I agree strongly with this. This is why we need to support making new CoW types without an escape hatch. Nevertheless, anything imported from a C API will need to trusted by the compiler to behave as annotated, so the escape hatch is probably inescapable.

I'm not sure if that is a good example case because the String API abstracts the encoding pretty well as far as I am aware. However, using combining characters you can indeed compose two equal strings with a different sequence of unicode scalars, and thus observing unicode scalars (or any derived encoding) would break referential transparency.

Another troublemaker would be the IEEE floating point types. There is the +0 vs. -0 situation, NaN values, and the NaN payload that comes to mind as probably not referentially transparent.

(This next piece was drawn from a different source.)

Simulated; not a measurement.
{"formula": "Li7IrO6", "space_group": "R3", "property": "electric field gradients and quadrupole couplings", "method": {"name": "r²SCAN", "program": "our DFT code", "known_error": "In our tests on 74 crystals, none a known magnet or with a U, 83 quadrupole couplings lay typically 10% from the measured ones, but small ones can be far off, and in four salts with nearly degenerate d orbitals Fe's Mössbauer splittings were mostly 1.6 to 3 times too large."}, "notes": ["The gradients are for atoms at rest. Vzz is the tensor's principal value of largest size. A coupling is the size of eQVzz/h, for the isotope's tabulated quadrupole moment Q (Stone, IAEA, INDC(NDS)-0833, 2021). A site's number counts its element's sites in the structure's order. The gradients are calculated with harder PAW data than usual, which can change the gradients at elements other than Ir by about a tenth.", "Spin–orbit coupling is left out, which can move the gradients at and beside Ir. In our tests it moved some heavy elements' by next to nothing, and Bi's in Bi₂Se₃ by over half.", "The gradient at Ir is less sure than the known error says. In our repeats of gradients over 0.3 × 10²¹ V/m² that passed our other checks, our DFT code's and VASP's sizes differed by over a quarter at 17 of 48 sites of Ni and 12 of 44 of Ir, against 4% of all others.", "The remaining notes are on the crystal's structure and ground state.", "The magnetic orders were compared without spin–orbit coupling, which is strong on Ir, and can change which is lowest.", "r²SCAN can choose the wrong magnetic order, or give one to a crystal that really has none."], "caution": "The crystal's structure or ground state is in some doubt; see the notes after the results.", "structure": {"cell": {"a": 5.52, "c": 14.197}, "sites": [["Li", "3a", 0, 0, 0], ["Li", "9b", 0.0102, 0.6229, 0.4564], ["Li", "9b", 0.0116, 0.2848, 0.5682], ["Ir", "3a", 0, 0, 0.3461], ["O", "9b", 0.0461, 0.3743, 0.0944], ["O", "9b", 0.0528, 0.7007, 0.9317]], "relaxed_in": "r²SCAN", "starting_structure": "a calculated one from the Open Quantum Materials Database"}, "values": {"sites": {"Li1": {"Vzz_1e21_V_per_m2": 0.137, "asymmetry": 0.37, "isotope": "7Li", "quadrupole_coupling_size_MHz": 0.132, "highest_NQR_line_MHz": 0.068}, "Li2": {"Vzz_1e21_V_per_m2": 0.172, "asymmetry": 0.74, "isotope": "7Li", "quadrupole_coupling_size_MHz": 0.167, "highest_NQR_line_MHz": 0.091}, "Li3": {"Vzz_1e21_V_per_m2": -0.147, "asymmetry": 0.72, "isotope": "7Li", "quadrupole_coupling_size_MHz": 0.142, "highest_NQR_line_MHz": 0.077}, "O1": {"Vzz_1e21_V_per_m2": 9.89, "asymmetry": 0.45, "isotope": "17O", "quadrupole_coupling_size_MHz": 6.12, "highest_NQR_line_MHz": 1.77}, "O2": {"Vzz_1e21_V_per_m2": 9.56, "asymmetry": 0.27, "isotope": "17O", "quadrupole_coupling_size_MHz": 5.92, "highest_NQR_line_MHz": 1.75}}}, "ground_state": {"method": "r²SCAN", "program": "our DFT code", "energy_above_hull_meV_per_atom": 34, "magnetic_order": "antiferromagnetic"}, "notes_on_the_results": {"notes": ["By Löwdin's projections, Ir's d orbitals hold 6.81 electrons, and dxy + dx²−y² − (dxz + dyz)/2 − dz² is +0.49, with z along the axis of Vzz. These counts move charge from anions to cations, so they compare only between sites with like neighbours, and to about 0.03 electron. A positive imbalance makes Vzz more positive, but uneven p orbitals, which aren't counted, often outweigh it.", "The gradients are those of the magnetic state, whose order, uneven filling of the orbitals or slight distortion can give a site a gradient or an asymmetry that the structure's symmetry forbids. Where it makes a site's atoms differ, the largest is given. Vzz runs from −0.12 to +0.17 at Li2, from −0.15 to −0.10 at Li3, from +7.04 to +9.89 at O1 and from +7.11 to +9.56 at O2. An NQR line leaves out the hyperfine field of that order, which would split it.", "The remaining notes are on the crystal's structure and ground state.", "In its magnetic order, a distortion strains the crystal by up to 1.8% and shifts atoms by up to 0.07 Å, which is averaged out in the structure that is given.", "Without a U, the gap in r²SCAN of a compound with moments on an open d shell can be several times too narrow.", "By the formula's charges, its Ir has four 5d electrons, and in an octahedron spin–orbit coupling usually leaves such an ion with no moment (J = 0). So the real crystal may well have no moments on Ir, and no order of them. In our tests K₂OsBr₆ and Ba₂YIrO₆ kept their moments even with the coupling, though both are really non-magnetic (Warzanowski et al., doi:10.1103/PhysRevB.108.125120, 2023; and Hammerath et al., arXiv:1707.06027, 2017)."]}, "run_times": {"this_property": ["Our DFT code, r²SCAN single point with electric field gradients (28 atoms, 150 k-points, spin-polarised, 800 eV cutoff): 46 s on 16 vCPUs (AMD EPYC).", "Our DFT code, r²SCAN single point (28 atoms, 150 k-points, spin-polarised): 2.0 min on 16 vCPUs (Intel Xeon).", "Together these used 44 vCPU-minutes."]}}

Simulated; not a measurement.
{"formula": "Ca2Sn2Bi3", "space_group": "C2/m", "property": "relaxed structure and formation energy", "method": {"name": "r²SCAN+rVV10", "program": "dft"}, "notes": ["A learned potential took the relaxation's first steps, and DFT finished it. No distortion of lower symmetry was looked for, except any that an order of spins or orbitals brings, so the crystal may be unstable against one.", "The values with spin–orbit coupling rest on a further run, with no atom moved. All the others leave it out.", "The hull is built from a list of measured and predicted phases of these elements, in the same method. Most of those were relaxed by a learned potential and then loosely by DFT, which in a few left the potential's cell as it was.", "Without spin–orbit coupling, which lowers free atoms of Tl, Pb, Bi and Po, the cohesive energy is too high.", "The states at the Fermi level are averaged over about 0.1 eV.", "A label such as Bi1 counts that element's sites, in the structure's order.", "The formation energy is relative to fcc Ca, grey Sn and rhombohedral Bi.", "Our list of phases has no other structure of this formula, so none was compared."], "values": {"formation_energy_eV_per_atom": -0.466, "energy_above_hull_meV_per_atom": 77, "cohesive_energy_eV_per_atom": 3.18, "band_gap_eV": 0.0, "states_at_fermi_level_per_eV_per_atom": 0.24, "unenhanced_sommerfeld_coefficient_mJ_per_K2_per_mol_of_atoms": 0.57, "density_g_per_cm3": 6.94, "volume_Å3_per_atom": 32.27, "magnetic_order": "none", "formation_energy_with_spin_orbit_eV_per_atom": -0.457, "band_gap_with_spin_orbit_eV": 0.0, "states_at_fermi_level_with_spin_orbit_per_eV_per_atom": 0.27, "dimensions_of_bonding": 3, "is_polar": false, "nearest_neighbours_Å": {"Sn–Sn": 2.89, "Sn–Bi": 2.91, "Ca–Bi": 3.3}, "neighbours": {"Ca": "6 Bi at 3.30 to 3.54 Å and 3 Sn (2 at 3.31 and 1 at 3.57 Å)", "Sn": "2 Sn at 2.89 Å, 1 Bi at 2.91 Å and 3 Ca (2 at 3.31 and 1 at 3.57 Å)", "Bi1": "4 Ca at 3.30 Å and 4 Bi at 3.31 Å", "Bi2": "1 Sn at 2.91 Å, 2 Bi at 3.31 Å and 4 Ca (2 at 3.33, 1 at 3.39 and 1 at 3.54 Å)"}, "lowest_mixture_of_other_formulas": [{"formula": "CaBi2", "space_group": "Cmcm", "share_of_atoms": 0.464, "formation_energy_eV_per_atom": -0.641, "structure_is_from": "the Materials Project"}, {"formula": "Sn", "share_of_atoms": 0.286}, {"formula": "Ca11Bi10", "space_group": "I4/mmm", "share_of_atoms": 0.25, "formation_energy_eV_per_atom": -0.98, "structure_is_from": "the Materials Project"}], "energy_above_that_mixture_meV_per_atom": 77}, "structure": {"cell": {"a": 12.053, "b": 4.439, "c": 9.923, "beta": 121.68}, "sites": [["Ca", "4i", 0.2657, 0, 0.8039], ["Sn", "4i", 0.3181, 0, 0.4817], ["Bi", "2a", 0, 0, 0], ["Bi", "4i", 0.4447, 0, 0.2057]], "relaxed_in": "r²SCAN+rVV10", "before_relaxation": {"source": "a calculated one from the Alexandria database", "space_group": "C2/m", "cell": {"a": 12.146, "b": 4.503, "c": 9.958, "beta": 120.84}, "sites": [["Ca", "4i", 0.2688, 0, 0.8078], ["Sn", "4i", 0.3171, 0, 0.4773], ["Bi", "2a", 0, 0, 0], ["Bi", "4i", 0.4455, 0, 0.21]]}}, "notes_on_the_results": {"notes": ["No moments survive from a start with parallel spins."], "on_the_method": {"known_error": "On compounds with a large volume per atom in our tests, it missed measured formation enthalpies by 0.06 eV per atom and volumes by 1.7% on average. Its competing phases and elements may have used any of our builds. Put on one zero, their energies agreed within 0.13 meV per atom in nine of ten, but about one magnetic run in fifty ended in another state."}}, "run_times": {"relaxation_and_ground_state": ["The learned potential PET-MAD, first guess at the structure, which DFT may not use (7 atoms): 12 s on 4 vCPUs (Intel Xeon).", "r²SCAN+rVV10 single point, 2 runs (7 atoms): 9 s (180 k-points, light settings) and 14 s (50 k-points, spin-polarised) on 4 vCPUs (Intel Xeon).", "r²SCAN+rVV10 single point, 2 runs (7 atoms): 9 s (180 k-points, spin-polarised, light settings) and 11 s (432 k-points) on 16 vCPUs (AMD EPYC).", "r²SCAN+rVV10 relaxation (7 atoms, 180 k-points, 8 steps): 19 s on 16 vCPUs (AMD EPYC).", "r²SCAN+rVV10 single point with band energies (7 atoms, 240 k-points, bands at 284 k-points): 11 s on 16 vCPUs (AMD EPYC).", "r²SCAN+rVV10 single point with density of states (7 atoms, 108 k-points, 864-point k-mesh for the density of states): 6 s on 16 vCPUs (AMD EPYC).", "r²SCAN+rVV10+SOC single point with density of states (7 atoms, 108 k-points, 864-point k-mesh for the density of states): 37 s on 16 vCPUs (AMD EPYC).", "Together these used 27 vCPU-minutes."]}}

Joe_Groff · January 26, 2019, 6:40pm

There’s prior art to look at here, such as Haskell’s unsafePerformIO or D’s modeling of unsafe blocks within pure scopes. At the interface level, a pure function in these systems is generally subject to the semantic flexibility pureness implies, namely that the function could in reality be run zero, 1, or N times independent of how many times it’s explicitly written to run in source code, and that it may be called out of order with other pure operations. The side effects thus may not happen, or may happen multiple times in arbitrary order, and it’s the programmer’s responsibility to ensure that those effects don’t have a lasting impact on the rest of the program if that happens.